(TASK):
Using the text about credit scores below, state which three main credit bureaus provide credit scores.

(SELECTED EXCERPT):
========================================================================

How Can I Check My Credit Score?
Checking your credit score is extremely easy. The three main credit bureaus, Experian, Equifax, and TransUnion, all provide credit scores. Once a year, you can see your credit score for free from each of these companies. In total, you can view your credit score 3 times a year for free.
If you need to check your credit score more than 3 times a year, you can still check it. After your 3 free checks, you can pay an additional cost to these three credit bureaus to see your score again. Being on top of your credit score is important. If you are struggling to keep a good credit score, checking more than 3 times a year could be beneficial to you and you should consider paying for additional credit score checks. You can also check your scores through services such as the Credit Karma app or Credit Sesame, oftentimes for free.
Checking your credit score is extremely important. For one, you want to be able to see your creditworthiness to know if you need to make changes. If your credit score is low, you know you need to make changes to improve it. Seeing your credit report and knowing exactly what has been lowering your score is extremely beneficial. Likewise, if you are good about making your payments, you can check your credit score to see if your lender has been reporting your successful payments to the credit bureaus. If they haven’t, you will be able to see your credit report and then ask your lender to start reporting your good payments. Overall, checking your credit score and credit report periodically is not convenient; it’s very important. Make use of these 3 free checks every year to ensure you are on the right track to good creditworthiness.
What’s a Good Credit Score?
A good credit score entails that you are less of a risky investment for a lender. While it varies from lender to lender, a good credit score starts from about 680-740. Statistically, about 8% of lenders in this credit score range default on their payments. This is a relatively low percentage and those with this credit score are seen as a reasonably safe borrower. With a credit score in this range, you are unlikely to be denied on most of your loan and credit requests. However, you will usually get average loan terms compared to those with higher credit scores such as the 800 range.
What’s a Bad Score?
A bad score is generally anything that is under 680. If you fall under this benchmark, your credit score is known as “subprime” and you are thrown into a “subprime lender” category. You are seen as a riskier investment as a subprime lender and you will have a harder time getting access to the loans you want with the rates you want as well.
Why Is My Credit Score Important?
You now know what your credit score is, what affects it, and how you can view it, but why is it even important in the first place? Why is a 3 digit number worth always checking on and worrying about?
Your credit score is one of the most important aspects to getting a loan or a new line of credit. Your credit score can determine whether a lender wants to give you money or not. If you are in a dire situation and are in need of some cash, having a good credit score is extremely important. If you have a lower score, your lender will be less likely to loan to you and you could be without your much needed funds.

========================================================================

(SUPPLIED DATA):
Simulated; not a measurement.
{"material": "amorphous SiO₂/largely crystalline HfO₂ with an oxide layer of 75% Ga and 25% Tl", "family": "dipole layers between amorphous silica and largely crystalline hafnia", "design": {"dopant": "Tl", "codopant": "Ga", "share": 75}, "added_cations_1e14_per_cm2": {"Ga": 5.44, "Tl": 1.81}, "method": "Learned potentials made this structure. NEP89 quenched the two films, and PET-MAD relaxed them, and then, with every mass set to 25 u, melted the middle of the stack at 5000 K, held it at 3200 K for 4.5 ps, cooled it to 1400 K in 9 ps and then to 100 K, and relaxed it. r²SCAN at 500 eV (PAW, Γ point, dipole correction) then relaxed it for up to 12 steps, towards 0.12 eV/Å. Atoms tagged 0 stayed where the potentials put them, and those tagged 2 moved as one body. The undoped stacks' and crystalline oxides' values were calculated beforehand in the DFT code, with the same PAW files. A threshold shift is the vacuum step of a blank, which is the same stack with a layer of HfO₂, less this stack's.", "check_against_measurements": "This method missed its check: for six elements, differences between mean shifts were 0.32 V off, where 0.25 was allowed and predicting no change gives 0.44. That supports a large change's direction, and not its size. The other quantities are unchecked. No measured shift was compared for Ga. No measured shift was compared for Tl.", "limits": "There is no silicon channel, gate metal or fixed charge, and the layer was put at the interface by hand. The potentials have no explicit long-range electrostatics. PET-MAD's energies favour large dipoles more than r²SCAN's do, so it probably exaggerates differences between layers. The slab's free faces can set its gap. The melt's height is fixed by an assumed volume for each oxide, which the added thickness mostly repeats.", "note": "This is one small glass. Its step scatters from glass to glass by 0.6 to 1.2 V, depending on the layer, so only the mean of many is a prediction. A state's shares are as the DFT code divides it among the atoms, and another division would give other shares.", "zero_of_the_shifts": "The blank only adds HfO₂ to HfO₂, which should shift nothing, yet its vacuum step lies 0.26 ± 0.05 V from that of the stack with no layer, for an unknown cause. So the zero of these shifts is unsure by about that much, and those from the blank were mostly more negative than the measured ones.", "threshold_shift_of_all_cells_V": {"mean": -0.435, "standard_error": 0.077, "cells": 125, "mean_from_the_stack_with_no_layer": -0.174}, "r2SCAN": {"vacuum_step_hafnia_less_silica_eV": -0.277, "slab_gap_eV": 3.305, "highest_filled_state_shares": {"Si": 0.0, "O": 0.95, "Hf": 0.04, "Tl": 0.0, "Ga": 0.0}, "lowest_empty_state_shares": {"Si": 0.01, "O": 0.45, "Hf": 0.04, "Tl": 0.11, "Ga": 0.38}, "threshold_shift_V": -1.128, "largest_force_left_eV_per_angstrom": 0.088, "dopants": {"Ga": {"effective_coordination_number": 3.91, "oxygen_bond_angstrom": 1.864, "share_of_its_oxygens_on_Si": 0.18, "share_of_its_oxygens_on_Hf": 0.71}, "Tl": {"effective_coordination_number": 2.58, "oxygen_bond_angstrom": 2.61, "share_of_its_oxygens_on_Si": 0.29, "share_of_its_oxygens_on_Hf": 0.57}}, "Si_O_Si_bridges": 46, "oxygens_on_one_Si": 4, "O_O_bonds": 0}, "structure_from_the_learned_potentials": {"cell_angstrom": [10.5, 10.5, 29.0], "elements": "Si O Si O O Si Si O Si O O O O Si O Si O O O O Si O Si O O Si Si Si O O O O Si O O Si O O O Si O O O Si O Si O O O O O O O Si Si O O O O O O O Si Si Si O Si O O Si O O O Hf O O O Hf Hf O Hf O O O O O O O O O O Hf O O O Hf O O O Hf O O O O O Hf O O O Hf O Hf O Hf Hf O Hf O O O O O Hf Hf O Hf Hf O O O Hf O Hf Hf O O Hf O O O Hf O Hf Hf Tl O O Ga Ga O O Ga O O O O O Ga Ga O Ga Tl", "tags": "000011000110111111111010000111101010110101001101010011001110000000001100122111212212122122211111112122112221221221221211122211112212211221222111111111111111111111", "positions_angstrom": [[4.75, 7.036, 8.791], [2.42, 5.132, 6.045], [0.911, 1.338, 6.31], [9.968, 1.146, 5.541], [8.584, 0.975, 12.122], [7.379, 5.711, 9.436], [4.015, 5.354, 6.423], [6.361, 6.863, 9.001], [9.177, 10.267, 5.974], [10.36, 8.169, 10.09], [5.854, 0.496, 11.971], [8.077, 5.046, 8.144], [1.563, 9.44, 17.912], [4.408, 0.525, 11.221], [6.672, 4.682, 10.473], [0.344, 8.2, 11.664], [6.348, 5.325, 13.099], [10.157, 6.83, 12.252], [4.582, 0.763, 9.622], [2.221, 8.79, 9.42], [1.434, 4.647, 9.585], [4.184, 5.686, 8.032], [3.048, 8.374, 10.744], [8.884, 2.545, 8.256], [4.571, 6.675, 5.635], [6.017, 2.934, 6.398], [1.333, 4.062, 6.639], [7.133, 1.41, 11.532], [1.935, 7.876, 11.816], [8.71, 4.626, 12.225], [3.837, 9.547, 11.489], [9.097, 10.41, 7.614], [2.18, 2.687, 11.946], [2.568, 8.235, 5.654], [3.363, 1.607, 11.747], [8.727, 3.839, 7.283], [10.49, 9.702, 12.169], [7.086, 1.316, 9.892], [7.56, 3.459, 6.193], [9.54, 5.645, 11.284], [10.188, 4.301, 6.645], [6.787, 2.825, 12.202], [1.618, 2.688, 5.804], [0.97, 7.788, 9.007], [1.554, 6.258, 9.219], [10.11, 0.704, 11.604], [4.386, 8.223, 7.731], [0.748, 1.827, 12.007], [6.209, 0.022, 7.65], [9.948, 0.695, 10.005], [0.701, 8.116, 7.472], [10.209, 9.089, 5.454], [2.246, 3.796, 10.728], [3.427, 3.624, 14.732], [6.171, 10.5, 6.02], [0.667, 1.459, 7.91], [8.505, 6.439, 10.33], [4.855, 9.996, 15.078], [4.139, 7.264, 10.276], [5.818, 1.536, 5.558], [7.659, 10.104, 5.444], [1.819, 3.884, 8.16], [4.148, 8.184, 6.108], [5.887, 1.155, 8.76], [1.2, 8.951, 6.168], [4.926, 4.071, 6.005], [9.696, 1.158, 8.5], [5.078, 9.391, 5.519], [10.461, 4.703, 10.322], [7.08, 4.394, 12.045], [1.77, 10.483, 6.18], [5.759, 2.565, 7.969], [3.625, 8.169, 16.479], [4.246, 2.46, 23.132], [0.246, 9.463, 21.543], [6.338, 2.658, 17.729], [7.339, 4.571, 15.918], [5.49, 9.602, 19.4], [6.912, 7.709, 22.029], [4.51, 2.435, 14.938], [4.249, 5.958, 23.131], [3.103, 0.71, 23.554], [9.52, 8.88, 17.389], [5.545, 7.708, 23.501], [1.344, 5.88, 17.9], [0.248, 5.962, 21.543], [5.497, 9.462, 21.545], [4.2, 5.013, 14.914], [0.294, 4.209, 23.498], [8.022, 2.459, 21.74], [8.025, 5.96, 21.738], [2.67, 4.179, 18.241], [6.699, 7.799, 19.923], [1.284, 0.649, 19.92], [4.078, 4.181, 19.731], [5.222, 5.962, 19.452], [9.176, 2.83, 17.574], [9.434, 0.622, 18.88], [8.353, 4.21, 23.551], [10.452, 5.898, 19.408], [5.494, 2.461, 21.545], [3.105, 7.71, 23.553], [1.317, 2.375, 18.01], [4.165, 7.87, 19.394], [0.243, 2.458, 21.54], [9.498, 2.458, 23.128], [3.102, 4.21, 23.556], [3.847, 5.81, 17.898], [5.544, 4.209, 23.501], [9.501, 9.459, 23.132], [4.035, 0.713, 19.94], [9.498, 5.958, 23.128], [0.296, 0.711, 23.5], [7.706, 4.245, 17.943], [1.661, 4.21, 22.027], [2.775, 9.461, 21.741], [5.372, 1.304, 16.333], [5.497, 5.959, 21.544], [9.098, 5.943, 17.788], [1.399, 7.688, 19.837], [1.357, 4.177, 19.844], [8.355, 0.712, 23.556], [4.248, 9.46, 23.13], [6.911, 0.71, 22.03], [3.843, 2.452, 17.905], [0.05, 9.406, 19.389], [2.667, 7.477, 18.126], [6.62, 0.728, 19.878], [2.772, 2.461, 21.742], [2.776, 5.959, 21.741], [5.296, 2.45, 19.474], [5.545, 0.711, 23.502], [1.661, 0.709, 22.026], [2.756, 0.746, 18.416], [2.596, 0.741, 16.222], [8.023, 9.46, 21.747], [1.663, 7.71, 22.027], [4.597, 10.462, 17.709], [8.354, 7.707, 23.555], [0.296, 7.711, 23.499], [6.911, 4.21, 22.027], [6.61, 4.187, 19.833], [7.958, 7.601, 18.241], [10.321, 2.482, 19.406], [6.424, 8.007, 12.772], [10.293, 0.838, 16.016], [2.512, 3.418, 13.351], [5.46, 8.519, 16.119], [3.042, 9.611, 15.402], [2.188, 3.583, 15.881], [6.5, 8.862, 17.614], [1.247, 1.998, 16.155], [6.271, 7.256, 15.105], [9.294, 4.21, 19.636], [9.364, 7.728, 19.708], [6.585, 6.056, 18.024], [7.251, 0.729, 16.166], [0.327, 9.539, 16.28], [6.001, 5.41, 14.97], [1.383, 8.997, 14.945], [8.713, 1.09, 17.128], [9.568, 5.481, 15.236]]}, "structure_after_r2SCAN": {"cell_angstrom": [10.5, 10.5, 29.0], "elements": "Si O Si O O Si Si O Si O O O O Si O Si O O O O Si O Si O O Si Si Si O O O O Si O O Si O O O Si O O O Si O Si O O O O O O O Si Si O O O O O O O Si Si Si O Si O O Si O O O Hf O O O Hf Hf O Hf O O O O O O O O O O Hf O O O Hf O O O Hf O O O O O Hf O O O Hf O Hf O Hf Hf O Hf O O O O O Hf Hf O Hf Hf O O O Hf O Hf Hf O O Hf O O O Hf O Hf Hf Tl O O Ga Ga O O Ga O O O O O Ga Ga O Ga Tl", "tags": "000011000110111111111010000111101010110101001101010011001110000000001100122111212212122122211111112122112221221221221211122211112212211221222111111111111111111111", "positions_angstrom": [[4.75, 7.036, 8.791], [2.42, 5.132, 6.045], [0.911, 1.338, 6.31], [9.968, 1.146, 5.541], [8.53, 0.92, 12.119], [7.358, 5.696, 9.429], [4.015, 5.354, 6.423], [6.361, 6.863, 9.001], [9.177, 10.267, 5.974], [10.353, 8.115, 10.096], [5.801, 0.466, 11.961], [8.077, 5.046, 8.144], [0.887, 9.178, 17.652], [4.356, 0.53, 11.213], [6.624, 4.639, 10.41], [0.31, 8.143, 11.684], [6.106, 5.258, 12.995], [10.11, 6.788, 12.27], [4.57, 0.77, 9.614], [2.203, 8.795, 9.424], [1.392, 4.649, 9.57], [4.184, 5.686, 8.032], [3.019, 8.363, 10.751], [8.884, 2.545, 8.256], [4.571, 6.675, 5.635], [6.017, 2.934, 6.398], [1.333, 4.062, 6.639], [7.085, 1.369, 11.53], [1.908, 7.83, 11.809], [8.581, 4.636, 12.213], [3.761, 9.565, 11.484], [9.097, 10.41, 7.614], [2.068, 2.642, 11.858], [2.568, 8.235, 5.654], [3.315, 1.623, 11.732], [8.727, 3.839, 7.283], [10.444, 9.655, 12.138], [7.077, 1.293, 9.889], [7.56, 3.459, 6.193], [9.475, 5.627, 11.299], [10.188, 4.301, 6.645], [6.733, 2.789, 12.177], [1.618, 2.688, 5.804], [0.97, 7.788, 9.007], [1.548, 6.25, 9.197], [10.039, 0.634, 11.576], [4.386, 8.223, 7.731], [0.672, 1.753, 11.93], [6.209, 0.022, 7.65], [9.887, 0.64, 9.982], [0.701, 8.116, 7.472], [10.209, 9.089, 5.454], [2.194, 3.738, 10.65], [2.974, 3.495, 14.665], [6.171, 10.5, 6.02], [0.667, 1.459, 7.91], [8.458, 6.43, 10.339], [4.217, 9.718, 14.843], [4.125, 7.275, 10.267], [5.818, 1.536, 5.558], [7.659, 10.104, 5.444], [1.819, 3.884, 8.16], [4.148, 8.184, 6.108], [5.887, 1.155, 8.76], [1.2, 8.951, 6.168], [4.926, 4.071, 6.005], [9.696, 1.158, 8.5], [5.078, 9.391, 5.519], [10.423, 4.715, 10.327], [6.958, 4.365, 11.998], [1.77, 10.483, 6.18], [5.759, 2.565, 7.969], [2.968, 7.891, 16.236], [3.507, 2.181, 22.897], [-0.493, 9.185, 21.308], [5.718, 2.324, 17.528], [6.831, 4.264, 15.724], [4.787, 9.322, 19.181], [6.173, 7.431, 21.794], [3.988, 2.247, 14.801], [3.51, 5.68, 22.896], [2.364, 0.432, 23.318], [8.861, 8.594, 17.122], [4.806, 7.43, 23.266], [0.643, 5.599, 17.669], [-0.491, 5.683, 21.308], [4.757, 9.184, 21.31], [3.786, 4.852, 14.884], [-0.446, 3.931, 23.263], [7.283, 2.181, 21.505], [7.285, 5.682, 21.503], [1.996, 3.906, 18.044], [5.978, 7.491, 19.678], [0.571, 0.376, 19.672], [3.377, 3.912, 19.521], [4.531, 5.7, 19.214], [8.555, 2.594, 17.305], [8.752, 0.362, 18.584], [7.613, 3.932, 23.316], [9.749, 5.634, 19.179], [4.754, 2.183, 21.31], [2.365, 7.432, 23.318], [0.654, 2.102, 17.761], [3.453, 7.616, 19.142], [-0.496, 2.18, 21.306], [8.759, 2.18, 22.893], [2.363, 3.932, 23.321], [3.146, 5.544, 17.691], [4.805, 3.93, 23.266], [8.762, 9.18, 22.896], [3.324, 0.421, 19.713], [8.758, 5.68, 22.893], [-0.443, 0.432, 23.265], [7.042, 3.956, 17.755], [0.922, 3.932, 21.792], [2.035, 9.182, 21.506], [4.784, 1.001, 16.11], [4.758, 5.681, 21.309], [8.422, 5.675, 17.57], [0.678, 7.419, 19.578], [0.632, 3.888, 19.608], [7.616, 0.433, 23.321], [3.509, 9.182, 22.895], [6.172, 0.432, 21.795], [3.175, 2.177, 17.708], [-0.652, 9.136, 19.14], [1.97, 7.204, 17.882], [5.912, 0.447, 19.657], [2.032, 2.182, 21.508], [2.036, 5.68, 21.506], [4.608, 2.168, 19.249], [4.805, 0.433, 23.268], [0.922, 0.431, 21.791], [2.081, 0.472, 18.183], [1.981, 0.486, 15.953], [7.284, 9.182, 21.512], [0.924, 7.432, 21.792], [3.932, 10.2, 17.478], [7.615, 7.429, 23.32], [-0.444, 7.433, 23.264], [6.171, 3.932, 21.792], [5.896, 3.918, 19.601], [7.264, 7.327, 17.981], [9.647, 2.21, 19.163], [6.412, 7.971, 12.886], [9.696, 0.605, 15.75], [2.189, 3.45, 13.227], [4.792, 8.272, 15.935], [2.395, 9.337, 15.164], [1.656, 3.365, 15.715], [5.835, 8.64, 17.416], [0.668, 1.76, 15.911], [5.825, 7.068, 15.049], [8.58, 3.924, 19.4], [8.642, 7.476, 19.461], [5.894, 5.762, 17.77], [6.655, 0.465, 15.835], [-0.324, 9.287, 16.036], [5.579, 5.231, 14.831], [0.736, 8.709, 14.71], [8.091, 0.864, 16.826], [9.232, 4.924, 15.244]]}, "run_times": ["melt and quench of 2 cells with the learned potential PET-MAD, 64 runs (162 atoms): 3,101 to 7,456 s each on 4 vCPUs (AMD EPYC, Intel Xeon).", "r²SCAN relaxation, 126 runs (162 atoms): 112 to 1,014 s each on 16 vCPUs (AMD EPYC, Intel Xeon).", "HSE06 single point, 4 runs (162 atoms): 435 to 557 s each on 16 vCPUs (AMD EPYC)."]}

========================================================================

(ANSWER):
Experian, Equifax, and TransUnion.